(Study text)
--- START ---
Using a Fake Parent domain to simplify delegations from ARIN?

Chris Buxton cbuxton at menandmice.com
Wed Oct 3 22:42:51 UTC 2007


Yes, this is bad practice, because it has been known to poison the  
cache of resolving name servers. Also, depending on your resolving  
architecture, you might find yourself having trouble looking up PTR  
records in the parts of this reverse zone that you don't own.

Furthermore, it won't work as you intend. When a resolver follows the  
delegation from ARIN for a /24, it's expecting either an answer or a  
delegation further down the namespace tree. The redelegation of the / 
24 that you're talking about will be seen as a lame delegation and  
rejected.

A better solution would be to have your central name servers act as  
slaves for these zones. This allows the local admins to continue to  
control the zone, yet have all the delegations from ARIN point to  
your central servers.

An even better solution would be to implement a management system  
that lets those departmental managers have limited access rights to  
your central servers, allowing them to administer just their own  
zones. This way, you could get rid of the departmental authoritative  
name servers and truly consolidate everything to your centralized  
servers. My company makes such software, and there are competing  
solutions available as well.

Chris Buxton
Men & Mice

On Oct 3, 2007, at 2:50 PM, Dylan Ulis wrote:

> I recently began working for a very large company, that has a very
> fragmented IP space.  In the past, many groups in our company got  
> IP space
> directly from ARIN.  Now, things are done through a central office  
> that
> manages IP's (and Reverse DNS).
--- END ---
(How to complete this task)
Using the message on fake parent domains and delegations from ARIN, answer each question briefly.
1. What has the practice been known to do to resolving name servers?
2. When a resolver follows the delegation from ARIN for a /24, what two things might it be expecting?
3. In the quoted message by Dylan Ulis, what does the central office manage?

(Data segment)
--- START ---
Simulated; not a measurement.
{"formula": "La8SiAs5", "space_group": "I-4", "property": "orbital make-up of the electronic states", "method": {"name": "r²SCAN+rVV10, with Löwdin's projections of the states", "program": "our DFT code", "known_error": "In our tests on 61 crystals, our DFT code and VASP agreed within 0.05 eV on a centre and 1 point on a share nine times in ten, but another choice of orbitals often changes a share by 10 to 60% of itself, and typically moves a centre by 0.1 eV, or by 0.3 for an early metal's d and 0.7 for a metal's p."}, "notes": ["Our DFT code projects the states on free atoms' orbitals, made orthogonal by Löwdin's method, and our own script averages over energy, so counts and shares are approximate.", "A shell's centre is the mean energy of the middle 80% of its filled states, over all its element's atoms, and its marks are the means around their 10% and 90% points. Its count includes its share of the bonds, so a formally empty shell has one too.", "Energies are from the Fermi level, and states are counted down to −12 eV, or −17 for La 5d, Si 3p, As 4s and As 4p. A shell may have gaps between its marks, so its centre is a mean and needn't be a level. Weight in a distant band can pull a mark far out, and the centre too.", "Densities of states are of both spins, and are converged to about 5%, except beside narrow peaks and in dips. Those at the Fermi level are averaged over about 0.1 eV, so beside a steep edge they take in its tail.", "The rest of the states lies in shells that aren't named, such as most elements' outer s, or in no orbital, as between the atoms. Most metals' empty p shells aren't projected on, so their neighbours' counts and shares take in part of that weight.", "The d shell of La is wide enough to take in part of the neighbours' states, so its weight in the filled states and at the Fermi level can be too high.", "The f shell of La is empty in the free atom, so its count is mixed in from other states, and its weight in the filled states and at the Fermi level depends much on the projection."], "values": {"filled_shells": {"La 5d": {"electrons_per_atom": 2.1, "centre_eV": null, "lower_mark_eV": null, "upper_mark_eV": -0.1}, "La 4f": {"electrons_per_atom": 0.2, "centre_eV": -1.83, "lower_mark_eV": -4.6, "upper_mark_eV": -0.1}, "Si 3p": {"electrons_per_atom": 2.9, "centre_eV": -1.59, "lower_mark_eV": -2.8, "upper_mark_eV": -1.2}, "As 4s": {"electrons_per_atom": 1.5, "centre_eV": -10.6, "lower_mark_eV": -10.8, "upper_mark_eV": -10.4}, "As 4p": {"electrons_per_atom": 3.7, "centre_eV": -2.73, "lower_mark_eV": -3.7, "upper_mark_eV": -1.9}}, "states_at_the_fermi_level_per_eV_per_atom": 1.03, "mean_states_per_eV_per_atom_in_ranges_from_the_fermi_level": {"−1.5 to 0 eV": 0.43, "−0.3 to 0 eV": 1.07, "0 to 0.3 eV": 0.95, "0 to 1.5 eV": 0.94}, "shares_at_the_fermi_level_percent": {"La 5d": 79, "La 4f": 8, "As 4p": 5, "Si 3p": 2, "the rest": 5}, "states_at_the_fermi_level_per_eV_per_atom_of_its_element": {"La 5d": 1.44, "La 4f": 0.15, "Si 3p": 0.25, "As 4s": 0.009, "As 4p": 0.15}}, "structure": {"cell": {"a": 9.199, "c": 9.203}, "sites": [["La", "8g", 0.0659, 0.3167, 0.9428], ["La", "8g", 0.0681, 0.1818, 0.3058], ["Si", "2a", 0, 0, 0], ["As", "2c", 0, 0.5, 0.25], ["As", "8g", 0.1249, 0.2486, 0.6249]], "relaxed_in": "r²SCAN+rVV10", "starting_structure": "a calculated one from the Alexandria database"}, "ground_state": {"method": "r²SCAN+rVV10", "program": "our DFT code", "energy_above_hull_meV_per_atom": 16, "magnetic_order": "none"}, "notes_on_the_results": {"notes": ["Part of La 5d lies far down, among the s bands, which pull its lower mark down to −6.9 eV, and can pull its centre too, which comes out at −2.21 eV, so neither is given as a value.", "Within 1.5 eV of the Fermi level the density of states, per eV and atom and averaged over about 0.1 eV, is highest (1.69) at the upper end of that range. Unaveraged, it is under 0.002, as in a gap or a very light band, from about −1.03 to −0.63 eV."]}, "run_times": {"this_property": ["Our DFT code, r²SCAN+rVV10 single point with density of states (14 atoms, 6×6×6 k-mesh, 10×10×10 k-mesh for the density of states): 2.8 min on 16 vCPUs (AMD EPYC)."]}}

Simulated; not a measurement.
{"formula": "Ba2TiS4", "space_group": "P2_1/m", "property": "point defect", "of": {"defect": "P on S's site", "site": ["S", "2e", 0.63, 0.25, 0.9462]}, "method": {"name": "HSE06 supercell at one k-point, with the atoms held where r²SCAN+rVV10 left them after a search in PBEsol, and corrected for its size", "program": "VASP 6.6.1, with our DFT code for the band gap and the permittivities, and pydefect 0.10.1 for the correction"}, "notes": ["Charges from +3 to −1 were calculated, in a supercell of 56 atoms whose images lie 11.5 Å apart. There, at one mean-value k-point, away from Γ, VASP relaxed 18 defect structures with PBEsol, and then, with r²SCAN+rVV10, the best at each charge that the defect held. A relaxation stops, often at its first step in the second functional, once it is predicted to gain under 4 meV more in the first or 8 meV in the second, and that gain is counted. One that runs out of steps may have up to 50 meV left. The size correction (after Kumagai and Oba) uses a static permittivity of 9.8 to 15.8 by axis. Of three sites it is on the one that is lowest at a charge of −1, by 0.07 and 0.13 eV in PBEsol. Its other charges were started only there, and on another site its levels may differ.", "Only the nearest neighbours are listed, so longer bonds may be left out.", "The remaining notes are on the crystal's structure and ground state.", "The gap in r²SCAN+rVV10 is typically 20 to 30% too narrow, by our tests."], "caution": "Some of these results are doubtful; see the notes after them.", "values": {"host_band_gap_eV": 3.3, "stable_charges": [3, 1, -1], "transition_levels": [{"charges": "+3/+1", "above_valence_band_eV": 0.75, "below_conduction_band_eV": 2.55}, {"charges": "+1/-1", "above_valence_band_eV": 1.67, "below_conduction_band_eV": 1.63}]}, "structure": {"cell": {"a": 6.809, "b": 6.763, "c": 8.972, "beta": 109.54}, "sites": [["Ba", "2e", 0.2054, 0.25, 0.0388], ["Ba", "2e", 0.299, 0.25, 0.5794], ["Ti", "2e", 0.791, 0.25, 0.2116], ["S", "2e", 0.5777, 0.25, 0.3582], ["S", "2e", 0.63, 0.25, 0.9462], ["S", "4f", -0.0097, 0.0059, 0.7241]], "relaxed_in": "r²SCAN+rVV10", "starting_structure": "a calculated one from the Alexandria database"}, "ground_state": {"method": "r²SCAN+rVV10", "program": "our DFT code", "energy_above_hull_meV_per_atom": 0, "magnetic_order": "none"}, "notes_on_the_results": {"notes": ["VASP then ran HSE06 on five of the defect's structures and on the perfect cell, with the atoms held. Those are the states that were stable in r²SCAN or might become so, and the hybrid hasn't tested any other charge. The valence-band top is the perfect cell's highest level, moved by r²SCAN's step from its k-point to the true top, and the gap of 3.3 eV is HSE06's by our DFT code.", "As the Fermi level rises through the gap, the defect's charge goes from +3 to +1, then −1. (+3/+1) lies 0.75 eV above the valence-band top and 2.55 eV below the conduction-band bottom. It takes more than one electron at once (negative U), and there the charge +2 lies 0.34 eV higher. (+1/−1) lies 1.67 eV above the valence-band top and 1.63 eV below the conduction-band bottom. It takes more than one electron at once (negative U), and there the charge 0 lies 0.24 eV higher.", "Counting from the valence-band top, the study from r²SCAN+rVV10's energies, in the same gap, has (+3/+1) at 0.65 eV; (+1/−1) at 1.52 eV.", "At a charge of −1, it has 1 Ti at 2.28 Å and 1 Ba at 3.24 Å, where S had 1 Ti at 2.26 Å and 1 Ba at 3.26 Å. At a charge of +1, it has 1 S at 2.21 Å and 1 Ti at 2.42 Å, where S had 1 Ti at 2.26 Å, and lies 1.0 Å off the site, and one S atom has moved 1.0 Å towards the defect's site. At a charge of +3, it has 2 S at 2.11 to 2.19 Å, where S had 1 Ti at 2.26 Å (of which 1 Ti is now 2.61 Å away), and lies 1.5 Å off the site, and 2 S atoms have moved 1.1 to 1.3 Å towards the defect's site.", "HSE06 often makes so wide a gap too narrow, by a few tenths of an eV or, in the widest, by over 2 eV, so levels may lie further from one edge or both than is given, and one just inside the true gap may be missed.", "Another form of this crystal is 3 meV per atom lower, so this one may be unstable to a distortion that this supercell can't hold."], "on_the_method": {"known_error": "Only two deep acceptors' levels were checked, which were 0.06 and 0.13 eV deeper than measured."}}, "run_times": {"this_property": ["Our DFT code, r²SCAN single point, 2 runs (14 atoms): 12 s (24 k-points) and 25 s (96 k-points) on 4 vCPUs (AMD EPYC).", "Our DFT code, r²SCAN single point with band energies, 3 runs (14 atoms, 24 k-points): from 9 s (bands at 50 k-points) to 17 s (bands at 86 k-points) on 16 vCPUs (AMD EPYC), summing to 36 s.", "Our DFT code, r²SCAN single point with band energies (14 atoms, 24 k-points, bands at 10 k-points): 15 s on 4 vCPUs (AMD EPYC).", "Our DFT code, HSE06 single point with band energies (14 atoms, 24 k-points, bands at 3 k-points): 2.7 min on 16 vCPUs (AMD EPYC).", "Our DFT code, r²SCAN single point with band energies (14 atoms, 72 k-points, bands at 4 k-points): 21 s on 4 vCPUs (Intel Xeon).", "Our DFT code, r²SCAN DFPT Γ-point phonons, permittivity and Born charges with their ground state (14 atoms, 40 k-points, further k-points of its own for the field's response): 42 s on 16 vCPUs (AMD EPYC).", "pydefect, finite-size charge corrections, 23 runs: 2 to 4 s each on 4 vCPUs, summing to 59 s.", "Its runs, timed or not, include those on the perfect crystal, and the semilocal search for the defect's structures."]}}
--- END ---
(The completed task)
1. It has been known to poison their cache.
2. Either an answer or a delegation further down the namespace tree.
3. IP's and Reverse DNS.